Requirement =
List every percentage that appears in the text on employee turnover below, in order of appearance.

As a starting point, you can use industry average statistics to give you an idea of where to start.
Alarming and Insightful Statistics on Employee Turnover:
A Study Conducted by TINYpulse, an employee engagement firm, surveyed 400 full-time U.S. employees reported the following information:
- Micromanagement is eating your profits – There is a strong correlation between job satisfaction and employee autonomy. Employees who feel constrained are 28% more likely to look elsewhere.
- Importance of Culture – Employees who give their work culture low marks are nearly 15% more likely to think about a new job than their counterparts.
- The Return of Recognition – The survey showed a correlation between recognition and turnover. The interesting part about this statistic is that it refers to the recognition from peers and not just management. Those citing low levels of recognition were 11% less likely to plan on staying.
Another study from Gallup sheds new light on worker-manager relationships, finding that about 50% of the 7,200 adults surveyed left a job “to get away from their manager.”
“Managers tend to blame their turnover problems on everything under the sun, while ignoring the crux of the matter: people don’t leave jobs; they leave managers.” – Travis Bradberry
Here are Other Reasons Why Employees Quit Increasing Employee Turnover:
- Employees feel overworked.

Information supplied =
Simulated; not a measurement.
{"formula": "FeAl", "space_group": "R-3m", "property": "plasma frequency and Fermi velocity", "method": {"name": "r²SCAN", "program": "The DFT code and BoltzTraP2 26.3.1", "known_error": "In our tests on 28 metals, its plasma frequencies missed the measured ones by 13% in the median and were mostly too high, most of all in the magnets Fe and FeSn, at 1.7 and 2.6 times the measured."}, "notes": ["BoltzTraP2 interpolated the bands from 489 irreducible k-points. The sums over the Fermi surface are at 300 K, without spin–orbit coupling. The plasma frequency is Drude's, unscreened. All electrons are taken to have one mean free path λ, which isn't calculated. Correlations that make electrons heavier are left out.", "These are the figures of the magnetic order that is given, and can change much with that order.", "The remaining notes are on the crystal's structure and ground state.", "r²SCAN puts the magnetic metals Cr, Fe and Co too low in energy beside many of their compounds, so one that has been made can seem unstable, most of all where that element is among its competing phases.", "r²SCAN can give a metal moments that are too large, or that the real one lacks, and can choose the wrong order."], "caution": "The crystal's structure or ground state is in some doubt; see the notes after the results.", "structure": {"cell": {"a": 12.474, "c": 7.613}, "sites": [["Fe", "3a", 0, 0, 0], ["Fe", "18h", 0.0732, 0.9268, 0.2514], ["Fe", "18h", 0.1148, 0.8852, 0.5761], ["Al", "3b", 0, 0, 0.5], ["Al", "18f", 0.3844, 0, 0], ["Al", "18h", 0.1162, 0.8838, 0.9233]], "relaxed_in": "r²SCAN", "starting_structure": "a guess, made by putting other elements into another crystal's structure, and relaxing or resizing it with learned potentials"}, "values": {"plasma_frequency_eV": 3.24, "rms_fermi_velocity_1e5_m_per_s": 2.91, "resistivity_times_mean_free_path_1e-16_ohm_m2": 22.8, "lowest_plasma_frequency_eV": 3.24, "highest_plasma_frequency_eV": 3.25, "resistivity_times_mean_free_path_along_best_axis_1e-16_ohm_m2": 19.8, "resistivity_times_mean_free_path_along_worst_axis_1e-16_ohm_m2": 24.6, "spin_polarisation_of_current_percent": 79}, "ground_state": {"method": "r²SCAN", "program": "dft", "energy_above_hull_meV_per_atom": 11, "magnetic_order": "ferromagnetic", "kind_of_order_is_decided_in_this_method": false}, "notes_on_the_results": {"notes": ["The plasma frequency is 3.25 eV in the ab plane and 3.24 along c, with a root mean square of 3.24.", "The resistivity times λ is 24.6 × 10⁻¹⁶ Ω m² in the ab plane and 19.8 along c, with a harmonic mean of 22.8.", "The mean plasma frequency is 3.07 eV for the majority spin and 1.05 eV for the minority spin, which add in squares. In these sums the two spins have 0.08 and 0.54 states per eV and atom, with root-mean-square velocities of 7.55 and 1.01 × 10⁵ m/s. With one relaxation time, the current's spin polarisation is 79%, in favour of the majority spin.", "The remaining notes are on the crystal's structure and ground state.", "The magnetic order is undecided, since the lowest states are too close to rank with confidence."]}, "run_times": {"this_property": ["r²SCAN single point with band energies, 11 runs (26 atoms, 256 k-points, spin-polarised): from 29 s (bands at 32 k-points) to 85 s (bands at 244 k-points) on 16 vCPUs (AMD EPYC), summing to 13 min.", "BoltzTraP2, band interpolation and Boltzmann transport, 4 runs (26 atoms): from 10 s (21 bands, 32 irreducible k-points) to 22 s (23 bands, 489 irreducible k-points) on 4 vCPUs (AMD EPYC), summing to 59 s.", "Together these used 3.6 vCPU-hours."]}}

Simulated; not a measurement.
{"formula": "AgCu3In4Te8", "space_group": "P1", "property": "Seebeck coefficient against doping and temperature", "of": {"carriers": "holes"}, "method": {"name": "Boltzmann equation at a constant relaxation time, on r²SCAN's bands with spin–orbit coupling and without rVV10", "program": "The DFT code and BoltzTraP2 26.3.1", "known_error": "In our tests on 18 doped crystals with gaps under 1 eV in r²SCAN, it missed 76 measured coefficients by 24 μV/K in the median, and nine in ten by under 100."}, "notes": ["BoltzTraP2 interpolated the bands from 474 k-points that symmetry leaves distinct, and misses further points near the edges by about 3 meV.", "The undoped values hang on the gap, and the coefficient above all on the assumption that electrons and holes have the same relaxation time. At 300 K they hold only for a perfect crystal, since a real one's defects can outnumber so few carriers.", "Each mass is that of one parabolic band with as many holes and the same conductivity or Seebeck coefficient. Those are of the holes alone, and count the undoped crystal's own among them.", "The values without an axis are for grains of all orientations side by side. In so low a symmetry the axes are the conductivity's principal ones, which are found anew at each doping and temperature.", "While one sign of carrier conducts, the coefficient depends on how the relaxation time changes with energy, and not on its length. The second set of values has scattering in proportion to the density of states, which in doped crystals missed measurements by more, nearly always falling short, and sometimes had the wrong sign.", "The highest power factor is sought among the dopings of 10¹⁷ to 10²¹ per cm³ that give the coefficient the carriers' own sign, and leave the Fermi level within 0.5 eV of the gap.", "Doping only moves the Fermi level in the static crystal's bands, which is crude at 10²¹ per cm³. Phonon drag and polarons are left out, and whether the crystal can be so doped or so heated isn't calculated.", "The remaining notes are on the crystal's structure and ground state.", "The ground state's two gaps alone don't show whether spin–orbit coupling has inverted the bands.", "r²SCAN+rVV10 puts Cu's and Ag's filled d levels too high, so such a compound's gap is typically 0.6 to 1.1 eV too narrow, and can close.", "With spin–orbit coupling a gap in r²SCAN+rVV10 is usually too narrow, unless the bands are inverted, so it needn't be nearer the real one than the gap without."], "caution": "Some of these results are doubtful; see the notes after them.", "values": {"net_doping_per_cm3": [1e+18, 1e+19, 1e+20, 1e+21], "seebeck_coefficient_microvolt_per_K": {"300 K": [445, 252, 96, 24], "600 K": [150, 339, 167, 55], "900 K": [-96, 252, 216, 82]}, "seebeck_coefficient_with_scattering_by_density_of_states_microvolt_per_K": {"300 K": [366, 196, 54, 0], "600 K": [-300, 58, 104, 2], "900 K": [-170, -219, 87, 13]}, "seebeck_coefficient_by_axis_microvolt_per_K": {"best conducting": {"300 K": [443, 251, 96, 30], "600 K": [143, 338, 167, 59], "900 K": [-107, 249, 220, 85]}, "second": {"300 K": [445, 252, 96, 28], "600 K": [142, 339, 164, 59], "900 K": [-106, 241, 221, 85]}, "third": {"300 K": [447, 254, 96, 10], "600 K": [168, 341, 169, 44], "900 K": [-71, 268, 208, 74]}}, "conductivity_over_relaxation_time_1e18_per_ohm_m_s": {"300 K": [0.058, 0.57, 5.3, 33], "600 K": [0.098, 0.53, 4.9, 32], "900 K": [0.52, 0.6, 4.4, 31]}, "conductivity_over_relaxation_time_by_axis_1e18_per_ohm_m_s": {"best conducting": {"300 K": [0.059, 0.59, 5.4, 37], "600 K": [0.1, 0.53, 5.0, 36], "900 K": [0.55, 0.62, 4.5, 33]}, "second": {"300 K": [0.058, 0.57, 5.3, 36], "600 K": [0.1, 0.53, 4.9, 35], "900 K": [0.54, 0.6, 4.4, 33]}, "third": {"300 K": [0.056, 0.56, 5.2, 25], "600 K": [0.094, 0.52, 4.8, 27], "900 K": [0.48, 0.59, 4.3, 26]}}, "undoped_seebeck_coefficient_microvolt_per_K": {"300 K": -398, "600 K": -193, "900 K": -137}, "undoped_seebeck_coefficient_with_scattering_by_density_of_states_microvolt_per_K": {"300 K": -477, "600 K": -229, "900 K": -155}, "undoped_seebeck_coefficient_by_axis_microvolt_per_K": {"best conducting": {"300 K": -402, "600 K": -197, "900 K": -148}, "second": {"300 K": -402, "600 K": -197, "900 K": -146}, "third": {"300 K": -389, "600 K": -183, "900 K": -116}}, "undoped_conductivity_over_relaxation_time_1e18_per_ohm_m_s": {"300 K": 0.003, "600 K": 0.14, "900 K": 0.58}, "undoped_conductivity_over_relaxation_time_by_axis_1e18_per_ohm_m_s": {"best conducting": {"300 K": 0.0031, "600 K": 0.14, "900 K": 0.61}, "second": {"300 K": 0.0031, "600 K": 0.14, "900 K": 0.6}, "third": {"300 K": 0.0028, "600 K": 0.13, "900 K": 0.53}}, "undoped_carriers_of_each_sign_per_cm3": {"300 K": 5500000000000000.0, "600 K": 3.4e+17, "900 K": 2.1e+18}, "fermi_level_below_the_valence_band_top_eV": {"300 K": [-0.06, 0.0, 0.11, 0.38], "600 K": [-0.19, -0.07, 0.08, 0.37], "900 K": [-0.27, -0.16, 0.03, 0.35]}, "conductivity_mass_in_electron_masses": {"300 K": [0.49, 0.49, 0.53, 0.86], "600 K": [0.54, 0.54, 0.57, 0.87], "900 K": [0.6, 0.61, 0.64, 0.91]}, "seebeck_mass_in_electron_masses": {"300 K": [0.69, 0.69, 0.74, 0.81], "600 K": [0.74, 0.74, 0.77, 0.93], "900 K": [0.78, 0.79, 0.81, 0.95]}, "highest_power_factor_over_relaxation_time_1e10_W_per_m_K2_s": {"300 K": 5.0, "600 K": 14, "900 K": 24}, "doping_at_that_power_factor_per_cm3": {"300 K": 5e+19, "600 K": 2e+20, "900 K": 3e+20}, "seebeck_coefficient_at_that_power_factor_microvolt_per_K": {"300 K": 130, "600 K": 134, "900 K": 143}, "gap_of_these_bands_eV": 0.3}, "structure": {"cell": {"a": 6.255, "b": 7.669, "c": 11.719, "alpha": 77.33, "beta": 74.52, "gamma": 65.94}, "sites": [["Ag", "1a", 0, 0, 0], ["Cu", "1a", -0.002, 0.5024, 0.4978], ["Cu", "1a", 0.7463, 0.1274, 0.3798], ["Cu", "1a", 0.7517, 0.6254, 0.8675], ["In", "1a", 0.2471, 0.3764, 0.1273], ["In", "1a", 0.2506, 0.8768, 0.6197], ["In", "1a", 0.5002, 0.2561, 0.7444], ["In", "1a", 0.4981, 0.7466, 0.2529], ["Te", "1a", 0.0875, 0.813, 0.4357], ["Te", "1a", 0.1013, 0.3305, 0.9322], ["Te", "1a", 0.3682, 0.2085, 0.5452], ["Te", "1a", 0.4005, 0.6872, 0.0475], ["Te", "1a", 0.6386, 0.064, 0.1994], ["Te", "1a", 0.6573, 0.5658, 0.6828], ["Te", "1a", 0.8674, 0.9218, 0.8163], ["Te", "1a", 0.8731, 0.4206, 0.3301]], "relaxed_in": "r²SCAN+rVV10", "starting_structure": "a calculated one from the Materials Project"}, "ground_state": {"method": "r²SCAN+rVV10", "program": "dft", "energy_above_hull_meV_per_atom": 2, "magnetic_order": "none"}, "notes_on_the_results": {"notes": ["The undoped crystal's own electrons and holes change the coefficient by 10 μV/K or more up to 10¹⁸ per cm³ at 600 K and up to 10¹⁹ at 900 K, and the second set's often at heavier doping and lower temperature too. Those values, of which some even have their sign reversed, hang on the gap, and on giving electrons and holes the same relaxation time. r²SCAN usually makes a gap too narrow. HSE06 gives these bands a gap of 0.75 eV.", "The bands have a gap of 0.30 eV, against a gap of 0.49 eV without spin–orbit coupling.", "Within 0.3 eV of their top, the valence bands have maxima at Γ (one valley, shared by 2 bands)."]}, "run_times": {"this_property": ["r²SCAN single point (16 atoms, 24 k-points): 39 s on 4 vCPUs (AMD EPYC).", "r²SCAN single point (16 atoms, 90 k-points): 39 s on 16 vCPUs (AMD EPYC).", "r²SCAN single point with band energies, 2 runs (16 atoms, 60 k-points): 21 s (bands at 7 k-points) and 2.0 min (bands at 172 k-points) on 16 vCPUs (AMD EPYC).", "r²SCAN+SOC single point with band energies, 6 runs (16 atoms, 40 k-points): from 1.7 min (bands at 46 k-points) to 3.4 min (bands at 127 k-points) on 16 vCPUs (AMD EPYC), summing to 15 min.", "BoltzTraP2, band interpolation and Boltzmann transport (16 atoms, 18 bands, 474 irreducible k-points): 22 s on 4 vCPUs (AMD EPYC).", "BoltzTraP2, band interpolation and search for valleys (16 atoms, 18 bands, 474 irreducible k-points): 14 s on 4 vCPUs (AMD EPYC).", "Together these used 5.0 vCPU-hours."]}}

Completed exercise =
28%, 15%, 11%, 50%